This spiritually grounded, easy-to-read treatise is a solid piece of research, and yet, is still packed throughout with supporting anecdotes that the reader will recognize and appreciate. Eminently practicable Unrepeatable: Cultivating the Unique Calling of Every Person is for every Christian, especially the teacher, counselor, or spiritual director, who is truly serious about sifting through the cultural morass to find the “right” vocation, rather than just a job.

Russell Shaw

Author & Theologian

Little by little the realization is sinking in among serious Christians that everyone has a vocation--the unique calling that each of us receives from God to play a unique and unrepeatable part in God's redemptive plan. Unrepeatable will do much good by hastening the spread of a hugely important insight among an ever growing number of people. This book by Luke Burgis and Joshua Miller is clear, practical, and very much to the point. I recommend it highly.

Bob Keith

Entrepreneur

Understanding and promoting personal vocations is one of the most important ways to unlock the potential for true human flourishing in our society. Unrepeatable is a timely book that outlines a unique process to discover personal vocation based on the wisdom of the Church and encourages all of us to embark on this game-changing journey.

Msgr. Martin Schlag

University of St. Thomas

Luke and Joshua use the power of narrative to tell the story of stories: the story of the happiness that Jesus Christ has brought us. In an amenable style they convey deep thoughts taken from the treasure of Catholic faith. I recommend this book as a guide on your own individual path of vocation.

Andreas Widmer

Entrepreneur

This book is a call to all of us, personally and as a Church, to help each person uncover their call from God and radically pursue it during their unrepeatable time on earth. A must read for young and old. Saint John Paul II would be proud!

Lisa Hendey

Author, The Grace of Yes

With Unrepeatable, authors Luke Burgis and Joshua Miller invite us into the cherished but often daunting role of helping those in our care to discover and embrace their own unique vocational callings. By delving beyond programs and policies into a unique appreciation of and respect for one another's stories, we learn not only the gifts we have to give, but also the ineffable bond which unites our common purpose. Pick up this book to help others, but be prepared to rediscover the blessing of your own story too!

James Checchio

Bishop of Metuchen

The work of Luke Burgis and Joshua Miller in Unrepeatable: Cultivating the Unique Calling of Every Person is a welcome and necessary fresh approach to opening up the rich tradition of vocational discernment. They accomplish breaking open the stale and entrenched idea that a “vocation” is a pre cast decision dependent on God alone and requires one to figure it out like a puzzle. Through story and metaphor, relying on the wisdom of spiritual masters, sound philosophy and theology, along with examples in pop culture, they demonstrate that every person has a vocation. And it is found in the form of a “story”, a person’s own story. It is written in an engaging style that will appeal to young searching hearts. I enthusiastically encourage this book as means to help foster a new culture of vocational discernment.

Fr. Larry Richards

Priest and Author

I loved this book! You have a personal vocation given to you by God when He created you. ``Vocation is a gift from God that brings joy to those who receive it,`` the authors write. This book will help you discover and live your personal vocation and ultimately find your joy. Read this book and start living the life you were created for.

Kathleen Cahalan

Saint John’s University

Burgis and Miller have listened deeply to people’s stories, people such as C. S. Lewis, Dorothy Day, and Pope John Paul II but also to ordinary people such as Sam, Rachel, and Tony. Through these stories, they teach us that vocation is God’s calling to each of us to be the amazing, inimitable, distinctive—yes, unrepeatable!—person that God longs for us to be. Why? Because vocation is the way we live out and live into God’s holy mission in the world.

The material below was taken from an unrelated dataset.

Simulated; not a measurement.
{"formula": "Cs3ScSb2", "space_group": "Ibam", "property": "lattice thermal conductivity", "of": {"temperature_K": 600}, "method": {"name": "the phonons' Boltzmann equation by relaxation times, with three-phonon and isotope scattering, and wave-like tunnelling between branches, on forces from r²SCAN+rVV10", "program": "The DFT code and phono3py 4.13, with our own scripts for the force constants", "known_error": "In our tests near 300 K, some in PBEsol, crystals that were too anharmonic for this method or had imaginary modes came out at 0.3 to 4 times the measured value."}, "notes": ["The crystal is taken as perfectly ordered, and any mixing of its elements on one kind of site, as in a solid solution, would usually lower the conductivity, and greatly if their masses differ widely.", "An element's sites are numbered in the order in which the structure lists them.", "Wavevectors q are in the reciprocal axes of the conventional cell.", "The values leave out spin–orbit coupling.", "The remaining notes are on the crystal's structure and ground state.", "Without spin–orbit coupling, a narrow gap in r²SCAN+rVV10 of a compound of Sb, Te, Hg or Tl can be too wide as well as too narrow."], "caution": "Some of these results are doubtful; see the notes after them.", "structure": {"cell": {"a": 8.991, "b": 16.559, "c": 7.503}, "sites": [["Cs", "4a", 0, 0, 0.25], ["Cs", "8j", 0.2254, 0.3207, 0], ["Sc", "4b", 0.5, 0, 0.25], ["Sb", "8j", 0.1771, 0.592, 0]], "relaxed_in": "r²SCAN+rVV10", "starting_structure": "a guess, made by putting other elements into another crystal's structure, and relaxing or resizing it with learned potentials"}, "values": {"conductivity_W_per_m_K": null}, "ground_state": {"method": "r²SCAN+rVV10", "program": "dft", "energy_above_hull_meV_per_atom": 0, "magnetic_order": "none"}, "notes_on_the_results": {"notes": ["The conductivity isn't settled, since the fitted force constants give imaginary phonons, among them one of 5i cm⁻¹ at q = (1/2, 0, 0) (in the Brillouin zone of Ibam), with 80% of its kinetic energy on Cs (45% on Cs2 and 35% on Cs1) and 19% on Sb, which may be the fit's error or a real instability.", "With the imaginary modes simply left out, phono3py gives 0.31 W/(m K) at 600 K, as a mean over directions, with principal values from 0.21 to 0.45. That is by relaxation times and tunnelling, and without four-phonon scattering. It may be far off, and counts as no value. In our test in DFT, five real crystals with modes of up to 110i cm⁻¹ came out at 0.3 to 1.9 times their measured conductivities.", "Its harmonic spectrum, by frozen waves, leaves it unsettled whether any mode is imaginary. The lowest came out at 4i cm⁻¹ at q = (1/2, 0, 0)."]}, "run_times": {"this_property": ["Drawing of randomly displaced supercells: 1 s on 4 vCPUs (AMD EPYC).", "r²SCAN+rVV10 single point, 122 runs: from 9 s (36 atoms, 4 k-points) to 78 s (60 atoms, 4 k-points) on 16 vCPUs (Intel Xeon), summing to 51 min.", "r²SCAN DFPT permittivity and Born charges with their ground state (12 atoms, 48 k-points, further k-points of its own for the field's response): 2.0 min on 16 vCPUs (Intel Xeon).", "phono3py, harmonic phonons, after a fit of force constants to given forces (12 atoms, 810 q-points): 39 s on 16 vCPUs (AMD EPYC).", "phono3py, phonon Boltzmann transport by relaxation times with three-phonon scattering, after a fit of force constants to given forces (12 atoms, 810 q-points): 2.6 min on 16 vCPUs (AMD EPYC).", "Together these used 15 vCPU-hours."]}}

Unrepeatable is an essential guide for those who seek to discern God’s calling in their lives and to discern how best to call forth God’s calling in others, especially young people searching to find their place in God’s intentions.

We can best live out our callings when we first discern God’s unrepeatable creation that is the beauty of each our lives, and then turn toward others and help them discover their amazing unique place in God’s plans and ways.

Tim Clydesdale

Author, The Purposeful Graduate

There are few conversations more important than those involving a person’s vocation. Sadly, these conversations are rare, even among the faithful for whom such conversations should be most natural and frequent. Burgis and Miller’s Unrepeatable is rich with vocation stories and thoughtful cultural analyses that readers will be eager to engage with others. I highly recommend it to anyone seeking to facilitate more frequent and better conversations about life’s purpose and our mission at this extraordinary moment.

Mark Matlock

Author, Youth Pastor

Joshua Miller and Luke Burgis get to the core of how to help young people find their way toward adulthood in complex and changing culture. Filled with deep insight and practical direction, Unrepeatable will guide those working with younger generations to mentor powerfully.

David Schmiesing

Franciscan University

In their book Unrepeatable, Luke Burgis and Joshua Miller advance the Church’s gradually developing understanding and articulation of the importance of personal vocation in the lives of all men and women. Their combination of theological, philosophical, and cultural commentary with practical, actionable methodology is unique and engaging. This book is essential for those who work with youth and young adults as teachers, coaches, mentors, advisors, or guides. But it will also be profoundly helpful for every Christian, young or old, trying to answer the question in their own daily life: “What is God calling me to do?”

Jose Gomez

Archbishop of Los Angeles

This is a book we need now in the Church, in this time of renewal and reform. Burgis and Miller will help you to see that God created you for a reason, that Jesus Christ is calling you to do beautiful things with your life — that you have a part to play that no one else can play in his great story of salvation. I pray that this book finds a wide audience and lead many people to understand that we all have a vocation to be saints and missionary disciples.

About the Authors

Co-Founders of INSCAPE

Each person is the way of the church.

Pope John Paul II said that each person, unique and unrepeatable, is the way of the Church. We want to make his vision a reality.
Luke Burgis & Joshua Miller - Authors

Luke Burgis is Entrepreneur-in-Residence at the Ciocca Center for Principled Entrepreneurship at The Catholic University of America and a 4x Founder/CEO of start-ups in Silicon Valley. He has spent time in seminary formation and integrated fundamental training in discernment as part of the basic HR processes for two of his companies. He holds degrees from the Stern School of Business at New York University and the Pontifical University of the Holy Cross (Theology) in Rome. He is Co-Founder of Inscape, an organization that helps young people discover, embrace, and fully live out their unique personal vocations, with Joshua Miller.

 

Joshua Miller is a leader in the field of narrative based motivational assessment. For the last 18 years he has applied his expertise in a variety of applications, including executive search, organizational development, and talent management. His long standing desire to understand and help people develop their unique giftedness led to an MA & Ph.D. in Philosophy of the Human Person. He continues to effectively integrate learning from this study into his coaching and consulting practices.  Joshua also helped build The Center for Leadership at Franciscan University of Steubenville where he currently serves as a vocation coach and vocation coach trainer for faculty and staff of the institution. He is Co-Founder of Inscape with Luke Burgis.